And if critics accused the White House of possessing a bunker mentality, well, so did the CSI: Miami brain trust and they almost always turned out to be right. Just because you are isolated and arrogant doesn't mean you're wrong.
In drama, some characters have a conqueror's brain and others a sceptic's. The former plough ahead, the latter stop to think.
It is an important difference. Nobody would ever accuse Columbo of sharing the mindset of the Vietnam War's planners ("Just one more thing, Mr Westmoreland, if you don't mind: This Gulf of Tonkin business, it just don't sit right with me."). Like George Bush, who kept Saddam's pistol on the desk of his study, Horatio Caine, the chief of the CSI: Miami team, wanted to conquer. It was always personal with him. He had to dominate.
CSI: Miami made its debut in September of 2002, a little more than a year after September 11. By that time, war planning was already well under way. The two coincided, just as their formal ends are only a few months apart, the last US troops having left Iraq in December. The word conspiracy means, in its etymology, "to breathe together"; the show and the war were breathing the same convictions, and in that sense they were conspiratorial.

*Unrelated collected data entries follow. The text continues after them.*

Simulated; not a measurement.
{"formula": "Rb3In(IO3)6", "space_group": "P-1", "property": "dielectric response", "method": {"name": "r²SCAN perturbation theory, at 0 K", "program": "dft", "known_error": "In our tests against measurements, in r²SCAN, electronic permittivities of main-group and closed-shell compounds were typically 4% too high (65 crystals), and static ones under 20 were 4% off (85, mostly measured at room temperature)."}, "notes": ["The indices and the reflectance, at normal incidence, hold well below the gap and above the vibrations, and the polarisability is by Clausius and Mossotti's relation. A single permittivity is a mean over directions, and the single index and the reflectance follow from the mean electronic permittivity. The principal indices are listed lowest first, and the birefringence is their spread.", "Tensors have x along a and y in the plane of a and b, and a Born tensor is that of the atom at its site's listed position, with a row for each direction of the field. An element's sites are numbered in the structure's order.", "The listed frequencies are harmonic, at Γ and transverse, with each degenerate set given once. Stability away from Γ wasn't calculated.", "The values leave out spin–orbit coupling.", "The remaining notes are on the crystal's structure and ground state.", "The gap in r²SCAN is typically 20 to 30% too narrow, by our tests."], "values": {"static_permittivity": 8.51, "electronic_permittivity": 3.46, "ionic_permittivity": 5.05, "refractive_index": 1.86, "principal_refractive_indices": [1.818, 1.858, 1.904], "birefringence": 0.086, "reflectance_below_the_gap": 0.09, "electronic_polarisability_Å3_per_formula_unit": 52.7, "static_permittivity_tensor": [[8.11, 0.68, 0.29], [0.68, 7.66, 0.38], [0.29, 0.38, 9.75]], "electronic_permittivity_tensor": [[3.49, 0.07, 0.12], [0.07, 3.38, -0.04], [0.12, -0.04, 3.52]], "born_charges_e": [{"site": "Rb1", "mean": 1.3, "tensor": [[1.46, 0.2, -0.04], [0.2, 1.31, 0.13], [0.04, -0.02, 1.12]]}, {"site": "Rb2", "mean": 1.34, "tensor": [[1.25, -0.01, -0.09], [-0.01, 1.37, -0.09], [-0.1, 0.04, 1.39]]}, {"site": "In", "mean": 3.84, "tensor": [[3.89, 0.47, 0.24], [0.51, 3.56, -0.02], [-0.32, 0.29, 4.08]]}, {"site": "I1", "mean": 3.74, "tensor": [[3.53, 0.08, -0.84], [0.2, 3.67, -0.28], [-0.73, -0.25, 4.02]]}, {"site": "I2", "mean": 4.0, "tensor": [[4.29, 0.45, 0.86], [0.53, 3.5, -0.33], [1.3, -0.25, 4.21]]}, {"site": "I3", "mean": 3.6, "tensor": [[3.77, -0.01, 0.53], [-0.2, 3.39, 0.51], [0.31, 0.26, 3.65]]}, {"site": "O1", "mean": -1.53, "tensor": [[-2.07, 0.08, -0.5], [-0.28, -0.92, -0.36], [-0.84, -0.17, -1.6]]}, {"site": "O2", "mean": -1.64, "tensor": [[-1.31, 0.27, 0.05], [0.69, -2.82, -0.03], [0.07, -0.09, -0.79]]}, {"site": "O3", "mean": -1.83, "tensor": [[-2.22, -0.09, 0.5], [-0.43, -1.05, 0.51], [1.07, 0.34, -2.22]]}, {"site": "O4", "mean": -1.59, "tensor": [[-2.35, 0.98, -0.01], [0.6, -1.63, -0.05], [-0.02, -0.01, -0.8]]}, {"site": "O5", "mean": -1.51, "tensor": [[-1.07, -0.42, 0.44], [-0.16, -1.74, 0.31], [0.42, 0.71, -1.72]]}, {"site": "O6", "mean": -2.01, "tensor": [[-2.89, 0.11, 0.32], [-0.45, -0.8, -0.06], [-0.55, -0.01, -2.33]]}, {"site": "O7", "mean": -1.61, "tensor": [[-1.13, -0.93, -0.16], [-0.38, -2.45, -0.23], [-0.1, 0.22, -1.25]]}, {"site": "O8", "mean": -1.77, "tensor": [[-1.3, -0.71, -0.68], [-0.35, -1.91, -0.35], [-0.58, -0.83, -2.09]]}, {"site": "O9", "mean": -1.77, "tensor": [[-1.18, -0.14, -0.53], [-0.12, -1.06, 0.41], [-0.1, -0.09, -3.07]]}], "infrared_active_frequencies_cm-1": [46, 61, 63, 68, 74, 79, 84, 91, 95, 102, 109, 118, 128, 142, 143, 152, 158, 168, 171, 189, 219, 237, 255, 273, 297, 305, 311, 326, 334, 343, 370, 382, 403, 676, 697, 716, 739, 754, 767, 777, 804, 809], "permittivity_that_each_adds": [0.25, 0.14, 0.13, 0.21, 0.13, 0.02, 0.25, 0.04, 0.16, 0.33, 0.38, 0.56, 0.02, 0.02, 0.03, 0.02, 0.01, 0.02, 0.09, 0.19, 0.07, 0.32, 0.06, 0.06, 0.04, 0.19, 0.09, 0.06, 0.07, 0.06, 0.23, 0.04, 0.07, 0.19, 0.13, 0.06, 0.12, 0.07, 0.05, 0.03, 0.01, 0.02], "other_optical_frequencies_cm-1": [48, 62, 69, 83, 87, 93, 95, 97, 102, 118, 118, 137, 140, 150, 168, 173, 183, 205, 246, 250, 260, 280, 313, 318, 326, 336, 346, 380, 391, 427, 649, 676, 702, 743, 768, 785, 792, 809, 827], "highest_polar_longitudinal_frequency_cm-1": 829}, "structure": {"cell": {"a": 7.091, "b": 7.096, "c": 10.756, "alpha": 88.06, "beta": 71.72, "gamma": 72.76}, "sites": [["Rb", "1a", 0, 0, 0], ["Rb", "2i", 0.1657, 0.0216, 0.6031], ["In", "1e", 0.5, 0.5, 0], ["I", "2i", 0.032, 0.5247, 0.8105], ["I", "2i", 0.4102, 0.4499, 0.3633], ["I", "2i", 0.4413, 0.9627, 0.1901], ["O", "2i", 0.0408, 0.5515, 0.3214], ["O", "2i", 0.0758, 0.2093, 0.1847], ["O", "2i", 0.1686, 0.5401, 0.0504], ["O", "2i", 0.2923, 0.1505, 0.8134], ["O", "2i", 0.3048, 0.8471, 0.3265], ["O", "2i", 0.3389, 0.5668, 0.6151], ["O", "2i", 0.4062, 0.2007, 0.3987], ["O", "2i", 0.4283, 0.8163, 0.0548], ["O", "2i", 0.4732, 0.6026, 0.8157]], "relaxed_in": "r²SCAN", "starting_structure": "a calculated one from the Materials Project"}, "ground_state": {"method": "r²SCAN", "program": "dft", "energy_above_hull_meV_per_atom": 0, "magnetic_order": "none"}, "notes_on_the_results": {"notes": ["Of the 5.05 that the ions add to the mean permittivity, 0.56 comes from the vibration at 118 cm⁻¹ (kinetic energy 39% O, 25% I, 19% In and 16% Rb). The lowest vibration that adds 0.1 or more is at 46 cm⁻¹ (86% Rb), and adds 0.25. The polar vibrations' mean frequency, weighted by what each adds and taken over inverse squares, is 105 cm⁻¹.", "The lowest optical vibration's kinetic energy is 86% Rb, and the highest one's 90% O.", "The structure's symmetry forbids piezoelectricity."]}, "run_times": {"this_property": ["r²SCAN DFPT Γ-point phonons, permittivity and Born charges with their ground state (28 atoms, 24 k-points, further k-points of its own for the field's response): 1.7 min on 16 vCPUs (Intel Xeon)."]}}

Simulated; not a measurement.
{"formula": "Y4FeAu", "space_group": "C2/c", "property": "orbital make-up of the electronic states", "method": {"name": "r²SCAN, with Löwdin's projections of the states", "program": "our DFT code", "known_error": "In our tests on 61 crystals, our DFT code and VASP agreed within 0.05 eV on a centre and 1 point on a share nine times in ten, but another choice of orbitals often changes a share by 10 to 60% of itself, and typically moves a centre by 0.1 eV, or by 0.3 for an early metal's d and 0.7 for a metal's p."}, "notes": ["Our DFT code projects the states on free atoms' orbitals, made orthogonal by Löwdin's method, and our own script averages over energy, so counts and shares are approximate.", "A shell's centre is the mean energy of the middle 80% of its filled states, over all its element's atoms, and its marks are the means around their 10% and 90% points. Its count includes its share of the bonds, so a formally empty shell has one too.", "Energies are from the Fermi level, and states are counted down to −12 eV, or −17 for Y 4d. A shell may have gaps between its marks, so its centre is a mean and needn't be a level. Weight in a distant band can pull a mark far out, and the centre too.", "Densities of states are of both spins, and are converged to about 5%, except beside narrow peaks and in dips. Those at the Fermi level are averaged over about 0.1 eV, so beside a steep edge they take in its tail.", "The rest of the states lies in shells that aren't named, such as most elements' outer s, or in no orbital, as between the atoms. Most metals' empty p shells aren't projected on, so their neighbours' counts and shares take in part of that weight.", "The d shell of Y is wide enough to take in part of the neighbours' states, so its weight in the filled states and at the Fermi level can be too high.", "These states are calculated without spin–orbit coupling, which would split Au 5d.", "The remaining notes are on the crystal's structure and ground state.", "r²SCAN puts the magnetic metals Cr, Fe and Co too low in energy beside many of their compounds, so one that has been made can seem unstable, most of all where that element is among its competing phases.", "r²SCAN can give a metal moments that are too large, or that the real one lacks, and can choose the wrong order."], "structure": {"cell": {"a": 9.019, "b": 13.225, "c": 6.321, "beta": 122.23}, "sites": [["Y", "8f", 0.1219, 0.1752, 0.0975], ["Y", "8f", 0.2067, 0.4353, 0.2843], ["Fe", "4e", 0, 0.9994, 0.25], ["Au", "4e", 0, 0.6332, 0.25]], "relaxed_in": "r²SCAN", "starting_structure": "a calculated one from the Alexandria database"}, "values": {"filled_shells": {"Y 4d": {"electrons_per_atom": 2.1, "centre_eV": -1.44, "lower_mark_eV": -4.2, "upper_mark_eV": -0.3}, "Fe 3d": {"electrons_per_atom": 6.8, "centre_eV": -2.2, "lower_mark_eV": -2.9, "upper_mark_eV": -0.6}, "Au 5d": {"electrons_per_atom": 9.5, "centre_eV": -5.12, "lower_mark_eV": -5.3, "upper_mark_eV": -4.9}}, "states_at_the_fermi_level_per_eV_per_atom": 0.74, "mean_states_per_eV_per_atom_in_ranges_from_the_fermi_level": {"−1.5 to 0 eV": 0.98, "−0.3 to 0 eV": 0.86, "0 to 0.3 eV": 0.85, "0 to 1.5 eV": 1.12}, "shares_at_the_fermi_level_percent": {"Y 4d": 65, "Fe 3d": 15, "Au 5d": 1, "the rest": 19}, "states_at_the_fermi_level_per_eV_per_atom_of_its_element": {"Y 4d": 0.72, "Fe 3d": 0.65, "Au 5d": 0.061}}, "ground_state": {"method": "r²SCAN", "program": "our DFT code", "energy_above_hull_meV_per_atom": 125, "magnetic_order": "antiferromagnetic"}, "notes_on_the_results": {"notes": ["Within 1.5 eV of the Fermi level the density of states, per eV and atom and averaged over about 0.1 eV, is highest (1.28) at +0.80 eV. Within 1.5 eV of the Fermi level it is lowest (0.64) at the lower end of that range."]}, "run_times": {"this_property": ["Our DFT code, r²SCAN single point with density of states, 2 runs (24 atoms, 495-point k-mesh for the density of states, spin-polarised): 8.3 min (252 k-points) and 12 min (90 k-points) on 16 vCPUs."]}}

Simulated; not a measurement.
{"formula": "CO2", "space_group": "Pa-3", "property": "relaxed structure and formation energy", "method": {"name": "r²SCAN+rVV10", "program": "dft", "known_error": "On crystals of molecules or chains in our tests, it missed measured formation enthalpies by 0.07 eV per atom and volumes by 3% on average. Its competing phases and elements may have used any of our builds. Put on one zero, their energies agreed within 0.13 meV per atom in nine of ten, but about one magnetic run in fifty ended in another state."}, "notes": ["A learned potential took the relaxation's first steps, and DFT finished it. No distortion of lower symmetry was looked for, except any that an order of spins or orbitals brings, so the crystal may be unstable against one.", "The hull is built from a list of measured and predicted phases of these elements, in the same method. Most of those were relaxed by a learned potential and then loosely by DFT, which in a few left the potential's cell as it was.", "The cohesive energy is relative to free atoms, and not to free molecules.", "The formation energy is relative to graphite and O₂ molecules.", "In a crystal of molecules, the gap in r²SCAN+rVV10 was typically 35 to 45% narrower than by G₀W₀ in our tests."], "values": {"formation_energy_eV_per_atom": -1.384, "energy_above_hull_meV_per_atom": 0, "cohesive_energy_eV_per_atom": 5.85, "band_gap_eV": 7.51, "gap_is_direct": true, "least_direct_gap_eV": 7.51, "density_g_per_cm3": 1.81, "volume_Å3_per_atom": 13.43, "magnetic_order": "none", "dimensions_of_bonding": 0, "is_polar": false, "nearest_neighbours_Å": {"C–O": 1.16}, "neighbours": {"C": "2 O at 1.16 Å (180° apart)", "O": "1 C at 1.16 Å"}, "lowest_mixture_of_other_formulas": [{"formula": "C3O7", "space_group": "P-1", "share_of_atoms": 0.952, "formation_energy_eV_per_atom": -1.226}, {"formula": "C", "share_of_atoms": 0.048}], "energy_above_that_mixture_meV_per_atom": -217}, "measured": ["Measured at 150 K: a = 5.624 Å (Simon and Peters, Acta Crystallographica B, 1980; COD 9007643). The relaxed volume is 9.4% smaller. In the measured cell, the relaxed fractional coordinates put every atom within 0.05 Å of its measured place.", "The measured isotropic Poisson's ratio is 0.26, at 80 K, from the speeds of sound (assessed by Arakawa and Krijt, arXiv:2102.06683, 2021).", "The measured longitudinal speed of sound is 2.9 km/s, at 80 K (quoted by Arakawa and Krijt, arXiv:2102.06683, 2021).", "The measured transverse speed of sound is 1.65 km/s, at 80 K (quoted by Arakawa and Krijt, arXiv:2102.06683, 2021).", "The measured refractive index is 1.4, for light of 670 nm, at 70 K, by laser interferometry, on a film (Loeffler et al., The Astrophysical Journal, 2016).", "The measured lattice energy is 28.4 kJ/mol, with the vibrations' calculated share taken off, from the sublimation enthalpy (assessed by Zen et al., arXiv:1802.09781, 2018).", "The measured enthalpy of sublimation is 24.6 kJ/mol, a mean of measurements corrected to that temperature, at 298.15 K (quoted by Zen et al., arXiv:1802.09781, 2018).", "Measured: density 1.627 g/cm³ (solid, 143 K).", "Measured: density 1.56 g/cm³ (cubic, 194 K).", "Measured: density 1.56 g/cm³ (solid, solid).", "Measured: volume 14.82 Å³/atom (150 K, diffraction)."], "structure": {"cell": {"a": 5.442}, "sites": [["C", "4a", 0, 0, 0], ["O", "8c", 0.1231, 0.1231, 0.1231]], "relaxed_in": "r²SCAN+rVV10", "before_relaxation": {"source": "a measured one from the Crystallography Open Database", "space_group": "Pa-3", "cell": {"a": 5.624}, "sites": [["C", "4a", 0, 0, 0], ["O", "8c", 0.1185, 0.1185, 0.1185]]}}, "notes_on_the_results": {"notes": ["Its volume ends 9% smaller than in the measured structure from which it began. The calculation leaves out thermal and zero-point expansion.", "The strongest bonds, judged by their lengths, form separate CO₂ groups, and the shortest contact between those is C–O at 2.98 Å.", "Another structure of this formula, one from the Materials Project in space group Cmce, lies 9 meV per atom above the crystal.", "No moments survive from a start with parallel spins.", "The band gap is direct, at Γ."]}, "run_times": {"relaxation_and_ground_state": ["r²SCAN+rVV10 single point (12 atoms, 54 k-points, spin-polarised): 6 s on 4 vCPUs (Intel Xeon).", "r²SCAN+rVV10 relaxation (12 atoms, 54 k-points, 7 steps): 8 s on 4 vCPUs (Intel Xeon).", "r²SCAN+rVV10 relaxation (12 atoms, 250 k-points, 2 steps): 4 s on 16 vCPUs (Intel Xeon).", "r²SCAN+rVV10 single point with band energies, 2 runs (12 atoms, 54 k-points): 5 s (bands at 2 k-points) and 13 s (bands at 35 k-points) on 4 vCPUs (Intel Xeon).", "Together these used 3.2 vCPU-minutes."]}}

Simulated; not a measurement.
{"formula": "BaIrAl9", "space_group": "P6_3/mmc", "property": "orbital make-up of the electronic states", "method": {"name": "r²SCAN, with Löwdin's projections of the states", "program": "our DFT code", "known_error": "In our tests on 61 crystals, our DFT code and VASP agreed within 0.05 eV on a centre and 1 point on a share nine times in ten, but another choice of orbitals often changes a share by 10 to 60% of itself, and typically moves a centre by 0.1 eV, or by 0.3 for an early metal's d and 0.7 for a metal's p."}, "notes": ["Our DFT code projects the states on free atoms' orbitals, made orthogonal by Löwdin's method, and our own script averages over energy, so counts and shares are approximate.", "A shell's centre is the mean energy of the middle 80% of its filled states, over all its element's atoms, and its marks are the means around their 10% and 90% points. Its count includes its share of the bonds, so a formally empty shell has one too.", "Energies are from the Fermi level, and states are counted down to −12 eV, or −17 for Ba 5p and Al 3p. A shell may have gaps between its marks, so its centre is a mean and needn't be a level. Weight in a distant band can pull a mark far out, and the centre too.", "Densities of states are of both spins, and are converged to about 5%, except beside narrow peaks and in dips. Those at the Fermi level are averaged over about 0.1 eV, so beside a steep edge they take in its tail.", "The rest of the states lies in shells that aren't named, such as most elements' outer s, or in no orbital, as between the atoms. Most metals' empty p shells aren't projected on, so their neighbours' counts and shares take in part of that weight.", "The empty d shell of Ba is projected on for the shares, and not for the counts.", "The d shell of Ba is wide enough to take in part of the neighbours' states, so its weight at the Fermi level can be too high.", "These states are calculated without spin–orbit coupling, which would split Ba 5p and Ir 5d."], "values": {"filled_shells": {"Ba 5p": {"electrons_per_atom": 5.9, "centre_eV": -13.82, "lower_mark_eV": -14.0, "upper_mark_eV": -12.2}, "Ir 5d": {"electrons_per_atom": 8.2, "centre_eV": -3.95, "lower_mark_eV": -5.6, "upper_mark_eV": -2.0}, "Al 3p": {"electrons_per_atom": 2.2, "centre_eV": -3.73, "lower_mark_eV": -8.3, "upper_mark_eV": -0.8}}, "states_at_the_fermi_level_per_eV_per_atom": 0.36, "mean_states_per_eV_per_atom_in_ranges_from_the_fermi_level": {"−1.5 to 0 eV": 0.34, "−0.3 to 0 eV": 0.29, "0 to 0.3 eV": 0.29, "0 to 1.5 eV": 0.36}, "shares_at_the_fermi_level_percent": {"Al 3p": 62, "Ba 5d": 9, "Ir 5d": 4, "the rest": 25}, "states_at_the_fermi_level_per_eV_per_atom_of_its_element": {"Ba 5d": 0.37, "Ir 5d": 0.18, "Al 3p": 0.27}}, "structure": {"cell": {"a": 7.577, "c": 8.392}, "sites": [["Ba", "2b", 0, 0, 0.25], ["Ir", "2c", "1/3", "2/3", 0.25], ["Al", "6h", 0.5268, 0.0536, 0.25], ["Al", "12k", 0.2104, 0.4208, 0.0117]], "relaxed_in": "r²SCAN", "starting_structure": "a guess, made by putting other elements into another crystal's structure, and relaxing or resizing it with learned potentials"}, "ground_state": {"method": "r²SCAN", "program": "our DFT code", "energy_above_hull_meV_per_atom": 0, "magnetic_order": "none"}, "notes_on_the_results": {"notes": ["Within 1.5 eV of the Fermi level the density of states, per eV and atom and averaged over about 0.1 eV, is highest (0.53) at +1.15 eV. It stays above half of that from +0.48 to +1.48 eV. Within 1.5 eV of the Fermi level it is lowest (0.25) at +0.35 eV."]}, "run_times": {"this_property": ["Our DFT code, r²SCAN single point with density of states, 2 runs (22 atoms, 180 k-points, 800-point k-mesh for the density of states): 20 s each on 16 vCPUs (AMD EPYC).", "Of these, the runs added for the analysis of the shells (methods run: r²SCAN) used 5.3 vCPU-minutes.", "Of these, the runs added for the analysis of the Fermi level (methods run: r²SCAN) used 5.3 vCPU-minutes.", "A calculation may also rest on runs that weren't added for it."]}}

In a broader sense, it is a fact of our times that reality and entertainment have become horribly blurred. In late 2006, I interviewed Anthony Zuiker, the creator of the CSI programmes. He was an intense yet amiable man who beamed ideas. Mr Zuiker mentioned something startling about David Caruso, who before playing Caine was a detective on NYPD Blue: "When we sat down to speak with David Caruso about doing CSI: Miami, he was very connected, and still connected at that point, with his TV audience. And he gave us a wonderful story about after 9/11. In those days after, he would receive phone calls from people asking him what he was going to do about what just happened. People were actually calling him, still seeing him as a television hero that could fix things."
Was it an acknowledgement of the changing times that, in the final episode of CSI: Miami, it is one of the CSI agents who turns out to be the killer? And that her parting words could easily be read as an apology on the part of the global policeman: "I saw myself as a cop, that was my real identity, that's who I was, y'know? And then there was a dead body, right in front of me, and I put it there. I let you down, I'm sorry. I'm sorry."